Five Willcox-area juveniles were arrested recently in connection with 10 separate crimes in town, including an attempted break-in at the office of the Arizona Range News.
Detective Jose Rios, with the Willcox Police Department, said that two of the juveniles were boys and three were girls; and four of the juveniles were 14 years old and one girl was 15.
One 14-year-old boy received the most charges, he added.
Their crimes range from criminal damage to burglary, involving damaged automobiles, car windows, theft of monies, and tagging, he said.
Charges against the juveniles range from second-degree and third degree burglary to first- and second-degree criminal trespassing, as well as “numerous counts of criminal damage,” Rios said.
They also include conspiracy to commit criminal damage; theft; multiple counts of criminal damage; burglary; and criminal damage, Rios told the Range News.
The break-ins were of the forced entry variety, by use of kicking in or using a shoulder to get in.
Rios described the crime area as “a big triangle,” stretching from Maley Street to almost the city limits on the south end, from Arizona Avenue east, and west of Railroad Avenue.

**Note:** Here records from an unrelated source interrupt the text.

Relaxed structures: F-43m TaRuSb(110) on P21/m HfSe3(001)

3 cells of TaRuSb(110) on 4 of HfSe3(001), with [1-1-2] along [010]; the film is strained by +1.1% and −1.0% in the plane and +0.0% along its normal. The learned potential PET-MAD placed the film on the substrate, for up to three pairs of terminations. DFT then relaxed up to 6 Å on each side of the interface, with the rest of the substrate held and the rest of the film rigid, and the same atoms of each slab alone.

The interface (24 Hf, 33 Ru, 33 Sb, 72 Se and 33 Ta atoms), relaxed in r2SCAN+rVV10:
195
Lattice="7.4461 0 0 0 10.7531 0 0 0 64" pbc="T T F"
Se 0.932 5.163 7.234
Se 4.656 5.163 7.234
Se 0.932 10.54 7.234
Se 4.656 10.54 7.234
Se 0.925 2.143 7.255
Se 4.648 2.143 7.255
Se 0.925 7.519 7.255
Se 4.648 7.519 7.255
Hf 2.79 0.96 8.856
Hf 6.513 0.96 8.856
Hf 2.79 6.336 8.856
Hf 6.513 6.336 8.856
Se 2.792 3.65 9.845
Se 6.516 3.65 9.845
Se 2.792 9.026 9.845
Se 6.516 9.026 9.845
Se 0.93 0.956 10.825
Se 4.653 0.956 10.825
Se 0.93 6.333 10.825
Se 4.653 6.333 10.825
Hf 0.931 3.645 11.812
Hf 4.654 3.645 11.812
Hf 0.931 9.022 11.812
Hf 4.654 9.022 11.812
Se 2.792 2.452 13.41
Se 6.515 2.452 13.41
Se 2.792 4.816 13.442
Se 6.515 4.816 13.442
Se 2.792 7.828 13.41
Se 6.515 7.828 13.41
Se 2.792 10.193 13.442
Se 6.515 10.193 13.442
Se 0.931 1.014 16.653
Se 4.654 1.014 16.653
Se 0.931 3.378 16.685
Se 4.654 3.378 16.685
Se 0.931 6.39 16.653
Se 4.654 6.39 16.653
Se 0.931 8.754 16.685
Se 4.654 8.754 16.685
Hf 2.792 2.184 18.282
Hf 6.515 2.184 18.282
Hf 2.792 7.561 18.282
Hf 6.515 7.561 18.282
Se 2.792 4.875 19.261
Se 6.515 4.875 19.261
Se 2.792 10.252 19.261
Se 6.515 10.252 19.261
Se 0.931 2.185 20.249
Se 4.654 2.185 20.249
Se 0.931 7.561 20.249
Se 4.654 7.561 20.249
Hf 0.931 4.876 21.228
Hf 4.654 4.876 21.228
Hf 0.931 10.253 21.228
Hf 4.654 10.253 21.228
Se 2.792 3.683 22.825
Se 6.515 3.683 22.825
Se 2.792 9.059 22.825
Se 6.515 9.059 22.825
Se 2.792 0.67 22.858
Se 6.515 0.67 22.858
Se 2.792 6.047 22.858
Se 6.515 6.047 22.858
Se 0.931 2.244 26.068
Se 4.654 2.244 26.068
Se 0.931 4.609 26.1
Se 4.654 4.609 26.1
Se 0.931 7.621 26.068
Se 4.654 7.621 26.068
Se 0.931 9.985 26.1
Se 4.654 9.985 26.1
Hf 2.792 3.415 27.698
Hf 6.515 3.415 27.698
Hf 2.792 8.792 27.698
Hf 6.515 8.792 27.698
Se 6.656 6.137 28.643
Se 2.669 0.682 28.678
Se 6.562 0.762 28.734
Se 2.749 6.071 28.698
Se 4.658 8.797 29.589
Se 4.65 3.414 29.663
Se 0.94 8.788 29.705
Se 0.933 3.407 29.75
Hf 4.763 6.199 30.436
Hf 4.558 0.642 30.493
Hf 0.907 0.705 30.846
Hf 0.982 6.085 30.818
Se 2.955 1.998 32.022
Se 6.298 4.841 31.974
Se 3.038 7.401 32.096
Se 6.267 10.175 32.142
Se 6.555 7.256 32.289
Se 2.856 10.216 32.352
Se 1.941 4.941 33.427
Se 7.354 1.86 33.475
Ta 5.705 0.019 34.785
Ta 3.064 7.23 34.828
Ru 3.219 9.872 34.852
Sb 5.377 5.456 34.984
Ru 0.467 6.425 34.968
Sb 0.639 9.087 35.009
Sb 3.135 1.763 35.134
Ru 5.525 2.753 35.094
Ta 0.431 3.741 35.11
Ta 1.82 0.076 37.087
Ru 1.758 2.835 37.123
Ta 4.254 3.716 37.137
Sb 1.748 5.533 37.133
Ru 4.211 6.427 37.135
Ta 6.711 7.299 37.098
Sb 4.273 9.073 37.087
Ru 6.759 9.976 37.127
Sb 6.729 1.847 37.194
Ta 5.486 0.115 39.286
Sb 2.995 1.898 39.3
Ru 5.486 2.824 39.307
Ta 0.518 3.722 39.296
Sb 5.471 5.497 39.293
Ru 0.52 6.4 39.291
Ta 3 7.308 39.288
Sb 0.52 9.068 39.3
Ru 3.014 9.984 39.274
Ta 1.763 0.128 41.463
Sb 6.721 1.903 41.459
Ru 1.765 2.819 41.461
Ta 4.245 3.713 41.463
Sb 1.757 5.487 41.459
Ru 4.247 6.403 41.461
Ta 6.727 7.297 41.463
Sb 4.239 9.072 41.459
Ru 6.729 9.988 41.461
Ta 5.486 0.128 43.634
Sb 2.998 1.903 43.63
Ru 5.488 2.819 43.632
Ta 0.522 3.713 43.634
Sb 5.48 5.487 43.63
Ru 0.524 6.403 43.632
Ta 3.004 7.297 43.634
Sb 0.516 9.072 43.63
Ru 3.006 9.988 43.632
Ta 1.763 0.128 45.805
Sb 6.721 1.903 45.801
Ru 1.765 2.819 45.803
Ta 4.245 3.713 45.805
Sb 1.757 5.487 45.801
Ru 4.247 6.403 45.803
Ta 6.727 7.297 45.805
Sb 4.239 9.072 45.801
Ru 6.729 9.988 45.803
Ta 5.486 0.128 47.976
Sb 2.998 1.903 47.972
Ru 5.488 2.819 47.974
Ta 0.522 3.713 47.976
Sb 5.48 5.487 47.972
Ru 0.524 6.403 47.974
Ta 3.004 7.297 47.976
Sb 0.516 9.072 47.972
Ru 3.006 9.988 47.974
Ta 1.763 0.128 50.147
Sb 6.721 1.903 50.143
Ru 1.765 2.819 50.145
Ta 4.245 3.713 50.147
Sb 1.757 5.487 50.143
Ru 4.247 6.403 50.145
Ta 6.727 7.297 50.147
Sb 4.239 9.072 50.143
Ru 6.729 9.988 50.145
Ta 5.479 0.133 52.282
Sb 2.998 1.903 52.325
Ru 5.49 2.816 52.293
Ta 0.514 3.717 52.282
Sb 5.479 5.488 52.325
Ru 0.526 6.401 52.293
Ta 2.997 7.302 52.282
Sb 0.515 9.072 52.325
Ru 3.008 9.985 52.293
Sb 6.738 1.89 54.41
Sb 1.774 5.474 54.41
Sb 4.256 9.059 54.41
Ta 1.78 0.12 54.539
Ru 1.732 2.841 54.468
Ta 4.262 3.704 54.539
Ru 4.214 6.425 54.468
Ta 6.744 7.289 54.539
Ru 6.696 10.009 54.468
Ta 5.484 0.122 56.509
Ru 5.523 2.791 56.508
Ta 0.52 3.707 56.509
Ru 0.559 6.375 56.508
Ta 3.002 7.291 56.509
Ru 3.041 9.96 56.508
Sb 2.912 1.951 56.81
Sb 5.394 5.535 56.81
Sb 0.43 9.12 56.81

The strained slab of F-43m TaRuSb(110) alone (33 Ru, 33 Sb and 33 Ta atoms), relaxed in r2SCAN+rVV10:
99
Lattice="7.4461 0 0 0 10.7531 0 0 0 35.84" pbc="T T F"
Sb 2.894 1.96 6.843
Sb 5.376 5.545 6.843
Sb 0.412 9.129 6.843
Ta 5.5 0.097 7.236
Ru 5.548 2.754 7.207
Ta 0.536 3.682 7.236
Ru 0.584 6.339 7.207
Ta 3.018 7.266 7.236
Ru 3.066 9.923 7.207
Ta 1.866 0.071 9.178
Ru 1.803 2.804 9.234
Ta 4.348 3.655 9.178
Ru 4.285 6.388 9.234
Ta 6.83 7.239 9.178
Ru 6.767 9.972 9.234
Sb 6.803 1.85 9.291
Sb 1.839 5.435 9.291
Sb 4.321 9.019 9.291
Ta 5.547 0.094 11.424
Sb 3.059 1.869 11.398
Ru 5.552 2.783 11.419
Ta 0.583 3.679 11.424
Sb 5.541 5.453 11.398
Ru 0.588 6.367 11.419
Ta 3.065 7.263 11.424
Sb 0.577 9.038 11.398
Ru 3.07 9.952 11.419
Ta 1.825 0.094 13.58
Sb 6.783 1.868 13.577
Ru 1.827 2.784 13.579
Ta 4.307 3.678 13.58
Sb 1.819 5.453 13.577
Ru 4.309 6.369 13.579
Ta 6.789 7.262 13.58
Sb 4.301 9.037 13.577
Ru 6.791 9.953 13.579
Sb 3.06 1.868 15.748
Ru 5.55 2.784 15.75
Sb 5.542 5.453 15.748
Ru 0.586 6.369 15.75
Sb 0.578 9.037 15.748
Ru 3.068 9.953 15.75
Ta 5.548 0.094 15.751
Ta 0.584 3.678 15.751
Ta 3.066 7.262 15.751
Ta 1.825 0.094 17.922
Sb 6.783 1.868 17.919
Ru 1.827 2.784 17.921
Ta 4.307 3.678 17.922
Sb 1.819 5.453 17.919
Ru 4.309 6.369 17.921
Ta 6.789 7.262 17.922
Sb 4.301 9.037 17.919
Ru 6.791 9.953 17.921
Ta 5.548 0.094 20.093
Sb 3.06 1.868 20.09
Ru 5.55 2.784 20.092
Ta 0.584 3.678 20.093
Sb 5.542 5.453 20.09
Ru 0.586 6.369 20.092
Ta 3.066 7.262 20.093
Sb 0.578 9.037 20.09
Ru 3.068 9.953 20.092
Ta 1.825 0.094 22.264
Sb 6.783 1.868 22.261
Ru 1.827 2.784 22.263
Ta 4.307 3.678 22.264
Sb 1.819 5.453 22.261
Ru 4.309 6.369 22.263
Ta 6.789 7.262 22.264
Sb 4.301 9.037 22.261
Ru 6.791 9.953 22.263
Ta 5.54 0.098 24.399
Sb 3.059 1.869 24.442
Ru 5.552 2.781 24.41
Ta 0.576 3.683 24.399
Sb 5.541 5.453 24.442
Ru 0.588 6.366 24.41
Ta 3.058 7.267 24.399
Sb 0.577 9.037 24.442
Ru 3.07 9.95 24.41
Sb 6.8 1.855 26.527
Sb 1.835 5.439 26.527
Sb 4.317 9.024 26.527
Ru 1.794 2.806 26.586
Ru 4.276 6.39 26.586
Ru 6.758 9.975 26.586
Ta 1.842 0.085 26.657
Ta 4.324 3.67 26.657
Ta 6.806 7.254 26.657
Ta 5.545 0.088 28.626
Ru 5.585 2.756 28.626
Ta 0.582 3.672 28.626
Ru 0.621 6.34 28.626
Ta 3.064 7.256 28.626
Ru 3.103 9.925 28.626
Sb 2.974 1.916 28.928
Sb 5.456 5.501 28.928
Sb 0.492 9.085 28.928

There were eight commercial buildings or businesses that were hit:
Lou’s Auto on South Haskell Avenue had a break-in, a burglary, criminal damage, etc., “all of the above,” Rios said.

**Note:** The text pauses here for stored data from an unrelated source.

Relaxed structures: Mn2Zn5Ga

In Mn2Zn5Ga, every Zn atom was replaced by Mg, Ag or Cd. Each began in the structure of Mn2Zn5Ga, and the atoms and the lattice relaxed within its symmetry.

Mn2Zn5Ga (Pbam), spin-polarized, relaxed in r2SCAN+rVV10:
{"group": "Pbam", "cell": {"a": 5.374, "b": 10.748, "c": 3.774}, "sites": [["Ga", "2d", 0, 0.5, 0.5], ["Mn", "4g", 0.2366, 0.3789, 0], ["Zn", "2b", 0, 0, 0.5], ["Zn", "4g", 0.236, 0.1294, 0], ["Zn", "4h", 0.0129, 0.7525, 0.5]]}

Mn2Zn5Ga (Pbam), spin-polarized, relaxed in HSE06:
{"group": "Pbam", "cell": {"a": 5.581, "b": 11.069, "c": 3.911}, "sites": [["Ga", "2d", 0, 0.5, 0.5], ["Mn", "4g", 0.2429, 0.378, 0], ["Zn", "2b", 0, 0, 0.5], ["Zn", "4g", 0.2414, 0.1287, 0], ["Zn", "4h", 0.006, 0.751, 0.5]]}

Mn2Mg5Ga (Pbam), spin-polarized, relaxed in PBEsol:
{"group": "Pbam", "cell": {"a": 5.923, "b": 11.825, "c": 4.06}, "sites": [["Ga", "2d", 0, 0.5, 0.5], ["Mg", "2b", 0, 0, 0.5], ["Mg", "4g", 0.2444, 0.1243, 0], ["Mg", "4h", 0.0111, 0.7464, 0.5], ["Mn", "4g", 0.2301, 0.384, 0]]}

Mn2Mg5Ga (Pbam), spin-polarized, relaxed in r2SCAN+rVV10:
{"group": "Pbam", "cell": {"a": 6.013, "b": 12.005, "c": 4.151}, "sites": [["Ga", "2d", 0, 0.5, 0.5], ["Mg", "2b", 0, 0, 0.5], ["Mg", "4g", 0.2475, 0.6235, 0], ["Mg", "4h", 0.0008, 0.7443, 0.5], ["Mn", "4g", 0.2417, 0.3811, 0]]}

Mn2Mg5Ga (Pbam), spin-polarized, relaxed in HSE06:
{"group": "Pbam", "cell": {"a": 6.113, "b": 12.183, "c": 4.295}, "sites": [["Ga", "2d", 0, 0.5, 0.5], ["Mg", "2b", 0, 0, 0.5], ["Mg", "4g", 0.2406, 0.1256, 0], ["Mg", "4h", 0.0125, 0.7441, 0.5], ["Mn", "4g", 0.2315, 0.3822, 0]]}

Mn2Ag5Ga (Pbam), spin-polarized, not the ground state, relaxed in PBEsol:
{"group": "Pbam", "cell": {"a": 5.604, "b": 11.162, "c": 4.103}, "sites": [["Ag", "2b", 0, 0, 0.5], ["Ag", "4g", 0.2138, 0.1308, 0], ["Ag", "4h", 0.0374, 0.7454, 0.5], ["Ga", "2d", 0, 0.5, 0.5], ["Mn", "4g", 0.2143, 0.3844, 0]]}

Mn2Ag5Ga (Pbam), spin-polarized, not the ground state, relaxed in r2SCAN+rVV10:
{"group": "Pbam", "cell": {"a": 5.662, "b": 11.288, "c": 4.135}, "sites": [["Ag", "2b", 0, 0, 0.5], ["Ag", "4g", 0.2158, 0.1305, 0], ["Ag", "4h", 0.0337, 0.7447, 0.5], ["Ga", "2d", 0, 0.5, 0.5], ["Mn", "4g", 0.2179, 0.383, 0]]}

Mn2Ag5Ga (Pbam), spin-polarized, not the ground state, relaxed in HSE06:
{"group": "Pbam", "cell": {"a": 5.816, "b": 11.557, "c": 4.16}, "sites": [["Ag", "2b", 0, 0, 0.5], ["Ag", "4g", 0.2483, 0.1235, 0], ["Ag", "4h", 0.0005, 0.2559, 0.5], ["Ga", "2d", 0, 0.5, 0.5], ["Mn", "4g", 0.2487, 0.8748, 0]]}

Mn2Cd5Ga (Pbam), spin-polarized, relaxed in PBEsol:
{"group": "Pbam", "cell": {"a": 5.859, "b": 11.736, "c": 4.097}, "sites": [["Cd", "2b", 0, 0, 0.5], ["Cd", "4g", 0.2269, 0.1306, 0], ["Cd", "4h", 0.0283, 0.7514, 0.5], ["Ga", "2d", 0, 0.5, 0.5], ["Mn", "4g", 0.2102, 0.3894, 0]]}

Mn2Cd5Ga (Pbam), spin-polarized, relaxed in r2SCAN+rVV10:
{"group": "Pbam", "cell": {"a": 5.977, "b": 11.956, "c": 4.145}, "sites": [["Cd", "2b", 0, 0, 0.5], ["Cd", "4g", 0.231, 0.1301, 0], ["Cd", "4h", 0.0228, 0.7511, 0.5], ["Ga", "2d", 0, 0.5, 0.5], ["Mn", "4g", 0.2168, 0.3876, 0]]}

Mn2Cd5Ga (Pbam), spin-polarized, relaxed in HSE06:
{"group": "Pbam", "cell": {"a": 6.166, "b": 12.29, "c": 4.238}, "sites": [["Cd", "2b", 0, 0, 0.5], ["Cd", "4g", 0.2399, 0.1281, 0], ["Cd", "4h", 0.0144, 0.7514, 0.5], ["Ga", "2d", 0, 0.5, 0.5], ["Mn", "4g", 0.2256, 0.3846, 0]]}

Mn2Cd5Ga (Pbam), held on the lattice of Mn2Zn5Ga, spin-polarized, relaxed in r2SCAN:
{"group": "Pbam", "cell": {"a": 5.402, "b": 10.802, "c": 3.79}, "sites": [["Cd", "2b", 0, 0, 0.5], ["Cd", "4g", 0.2344, 0.1279, 0], ["Cd", "4h", 0.0205, 0.7496, 0.5], ["Ga", "2d", 0, 0.5, 0.5], ["Mn", "4g", 0.2226, 0.3845, 0]]}

Mn2Cd5Ga (Pbam), held on the lattice of Mn2Zn5Ga, spin-polarized, relaxed in PBEsol:
{"group": "Pbam", "cell": {"a": 5.327, "b": 10.648, "c": 3.707}, "sites": [["Cd", "2b", 0, 0, 0.5], ["Cd", "4g", 0.2363, 0.1278, 0], ["Cd", "4h", 0.0178, 0.7495, 0.5], ["Ga", "2d", 0, 0.5, 0.5], ["Mn", "4g", 0.2246, 0.3844, 0]]}

Mn2Cd5Ga (Pbam), held on the lattice of Mn2Zn5Ga, spin-polarized, relaxed in r2SCAN+rVV10:
{"group": "Pbam", "cell": {"a": 5.374, "b": 10.748, "c": 3.774}, "sites": [["Cd", "2b", 0, 0, 0.5], ["Cd", "4g", 0.2345, 0.1279, 0], ["Cd", "4h", 0.0202, 0.7495, 0.5], ["Ga", "2d", 0, 0.5, 0.5], ["Mn", "4g", 0.223, 0.3843, 0]]}

Mn2Cd5Ga (Pbam), held on the lattice of Mn2Zn5Ga, spin-polarized, relaxed in HSE06:
{"group": "Pbam", "cell": {"a": 5.576, "b": 11.077, "c": 3.913}, "sites": [["Cd", "2b", 0, 0, 0.5], ["Cd", "4g", 0.2394, 0.1274, 0], ["Cd", "4h", 0.0131, 0.7489, 0.5], ["Ga", "2d", 0, 0.5, 0.5], ["Mn", "4g", 0.2292, 0.3828, 0]]}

The Arizona Range News building also sustained an attempted break-in.
A government vehicle was tagged in the Arizona Department of Economic Security (DES) parking lot, as was a recreational vehicle being worked on at Jarod’s on South Curtis Avenue, he said.
The former Apple Farm Restaurant, as well as the former Sands Motel on South Haskell were both tagged, Rios said.
The former NAPA store building sustained broken windows.
The old garage building, in front of the Dunlap Oil Company on South Haskell Avenue, was broken into and tagged inside, and also sustained broken windows, he said.
The other two buildings were residences that were “vacant and unoccupied,” which sustained forced entries and tagged on the inside, Rios told the Range News.